Bang, bang, bang, bang. Inside the darkened Moore Theatre on May 23, veteran Seattle Police Department SWAT officer Jeff Geoghagan was taking out victims with a finger gun. Three more: bang, bang, bang. Geoghagan lowered his arm. "It happens pretty quick, doesn't it?" he asked the crowd in the auditorium. Before he started "shooting," Geoghagan asked the audience to time him. The seven shots took less than 30 seconds. The lesson: The cops won't make it in time to help you.

Geoghagan's presentation—Safety in the Arts: Active Shooter Training—was designed to teach arts-organization staffers what to do if a gunman opens fire in their theater, cinema, or music venue. (Geoghagan has been involved in several officer-involved shootings, including the high-profile killing of Joel Reuter, a mentally ill man on Capitol Hill.)

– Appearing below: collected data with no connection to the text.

Relaxed structures: ScInN2

Films of ScInN2 with (010) faces were cut to different thicknesses. Each has the bulk's composition, and bare surfaces. Indices refer to the conventional cell of the ordered crystal (C2/m). On the cubic axes of the simpler crystal in which Sc and In aren't told apart, (010) is of the type {110}. The in-plane lattice was held at the bulk's, and all atoms relaxed.

The (010) surface of ScInN2 (C2/m), 4.9 Å film, relaxed in PBEsol (VASP):
24
Lattice="5.5732 0.0001 0 -1.7133 10.566 0 0 0 16.2359" pbc="T T F"
In 4.689 1.305 6.452
N 0.967 2.643 6.534
N -0.857 5.283 6.535
N 2.893 7.923 6.534
In -0.829 9.261 6.452
Sc 2.925 3.996 6.627
Sc 0.935 6.57 6.627
N 2.787 0 6.667
N 0 0 8.118
Sc 1.807 1.325 8.118
N 3.535 2.741 8.118
In 0.062 3.941 8.118
N 1.93 5.283 8.118
In 3.798 6.625 8.118
N 0.325 7.825 8.118
Sc 2.053 9.241 8.118
N 2.787 0 9.569
Sc 2.925 3.996 9.609
Sc 0.935 6.57 9.609
N 0.967 2.643 9.702
N -0.857 5.283 9.701
N 2.893 7.923 9.702
In 4.689 1.305 9.783
In -0.829 9.261 9.783

The (010) surface of ScInN2 (C2/m), 6.5 Å film, relaxed in PBEsol (VASP):
32
Lattice="5.5732 0.0001 0 -1.7133 10.566 0 0 0 17.8539" pbc="T T F"
N -0.857 5.283 6.451
In 4.652 1.3 6.594
N 0.963 2.553 6.551
Sc 2.915 3.993 6.638
Sc 0.945 6.573 6.638
N 2.896 8.013 6.551
In -0.792 9.266 6.594
N 2.787 0 6.707
In 0.061 3.959 7.935
N 1.93 5.283 7.949
In 3.799 6.607 7.935
Sc 1.822 1.335 8.017
N 3.624 2.69 8.024
N 0.236 7.876 8.024
Sc 2.038 9.231 8.017
N 0 0 8.182
N -0.857 5.283 9.672
N 1.093 2.593 9.83
Sc 2.895 3.948 9.837
Sc 0.965 6.618 9.837
N 2.767 7.973 9.83
N 2.787 0 9.905
In 4.655 1.324 9.919
In -0.796 9.242 9.919
N 1.93 5.283 11.147
Sc 1.802 1.29 11.216
Sc 2.058 9.276 11.216
N 3.753 2.73 11.303
In 0.065 3.983 11.26
In 3.795 6.583 11.26
N 0.107 7.836 11.303
N 0 0 11.402

The (010) surface of ScInN2 (C2/m), 8.1 Å film, relaxed in PBEsol (VASP):
40
Lattice="5.5732 0.0001 0 -1.7133 10.566 0 0 0 19.4719" pbc="T T F"
In 4.675 1.32 6.49
N 0.983 2.61 6.55
N -0.857 5.283 6.513
N 2.877 7.956 6.55
In -0.815 9.246 6.49
N 2.787 0 6.66
Sc 2.897 3.981 6.665
Sc 0.962 6.585 6.665
In 0.054 3.958 8.03
In 3.806 6.608 8.03
N 0 0 8.102
Sc 1.817 1.302 8.056
N 3.589 2.7 8.087
N 1.93 5.283 8.072
N 0.271 7.866 8.087
Sc 2.043 9.264 8.056
N 2.787 0 9.736
In 4.623 1.337 9.736
N 0.965 2.636 9.736
Sc 2.826 3.951 9.736
N -0.857 5.283 9.736
Sc 1.034 6.615 9.736
N 2.895 7.93 9.736
In -0.763 9.229 9.736
N 0 0 11.37
Sc 1.817 1.302 11.416
N 3.589 2.7 11.385
In 0.054 3.958 11.442
N 1.93 5.283 11.4
In 3.806 6.608 11.442
N 0.271 7.866 11.385
Sc 2.043 9.264 11.416
N 2.787 0 12.812
Sc 2.897 3.981 12.807
Sc 0.962 6.585 12.807
N 0.983 2.61 12.922
N 2.877 7.956 12.922
In 4.675 1.32 12.982
N -0.857 5.283 12.959
In -0.815 9.246 12.982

Geoghagan has given this presentation plenty of times before. But this was the first time in recent years that it's been targeted specifically at people who work at arts venues, according to the city's Office of Arts & Culture. Spokesperson Erika Lindsay said the training came about when Seattle Theatre Group executive director Josh LaBelle learned at a national conference that other cities offer theaters training on what to do in an active-shooter situation. Seattle's SWAT team generally offers the training to "schools and high-risk offices (Jewish Federation, CAIR Washington, etc.)," Lindsay said in an e-mail.

Recent attacks have made it clear that arts organizations are also at risk. About 200 people attended two sessions of Geoghagan's training, including staff from Seattle Opera, Town Hall, EMP Museum, Holocaust Center for Humanity, and more than 50 other arts organizations.

"YOYO time," one of Geoghagan's PowerPoint slides read: "You're On Your Own."

Most of Geoghagan's advice is boilerplate: Be observant of your surroundings, learn basic first aid, take notice of coworkers who display repeated warning signs of potential violence, and if a shooting starts, try to get away, hide, or fight. But in a crowded venue like a theater or arena, he said, running and hiding aren't really going to work.

"What do we do with our audiences?" someone asked during the question-and-answer period.

"If the person is actually here, sitting in the seat and stands up [and starts shooting]... I suggest you fight," he told the room. "Whoever is closest to that person—patron, usher, staff, performer—fights. I'm gonna tell you right now, there are no means of protection right here. This person is in the theater armed with a firearm and they're shooting people—you need to fight. That is the best chance you have of minimizing the loss of life, period. I wish I could give you a different answer, but practicalities are such that that's the best answer I can give you."

An audience member who works with youth at a museum asked what he should do if he leads the kids out of the building but doesn't have everyone he's responsible for. "Do I go back in?" he asked.

"First of all, that's a personal decision," Geoghagan said. "You are talking about placing yourself at your own personal risk to go back inside. Your organization cannot tell you that you have to place yourself in peril for that purpose."

Geoghagan reasons that the kids left inside may have found a safe hiding place or another way to escape, so it's not a good idea to go back in. But, "if you're looking inside and you're seeing a child frozen in fear and perpetrator/suspect/violator/active shooter going toward that person and you choose to do so," he says, "that's on you and that's very admirable."

After Geoghagan's presentation, Thomas Gilmore, a soft-spoken security guard who works for a contractor at the Paramount, Neptune, and Moore Theatres, said he already knew most of what was in the presentation but that he and his coworkers have never had this kind of training. "A lot of our guys don't have the first idea of what to do," he said. "We haven't had this talk."

After the attacks in Paris, Gilmore said the contractor he works for began doing more bag searches at events ("Even at a Broadway show"). Gilmore said he'd feel a responsibility to fight an attacker if a shooting happened while he was working. A coworker standing nearby interjected, arguing it's up to police, not security, to deal with shooters: "It's not your job."

"I disagree strongly," Gilmore said. "Who else's job is it? It's not your job as a patron."

Erin McNamara, a stagehand with International Alliance of Theatrical Stage Employees Local 15, said she has long worried about school shootings but only recently—after Aurora and Paris—began to think more about the chances of a shooting in a theater.

"I had always thought of hiding," McNamara said. After the training, though, "I understand [fighting] does probably make more sense. If you have even three people that are trained to just try to take the person down, then you would reduce casualties rather than just hiding and hoping."

Is it empowering to have this kind of training, I asked her, or does it feel disempowering to give in to a reality of too many guns and too little political will to do much about it?

"It's empowering," she said, comparing it to knowing what to do in an earthquake. "I agree it is very sad that we are at this location in time that we have to think about these things," she added, "but it's what we have to think about."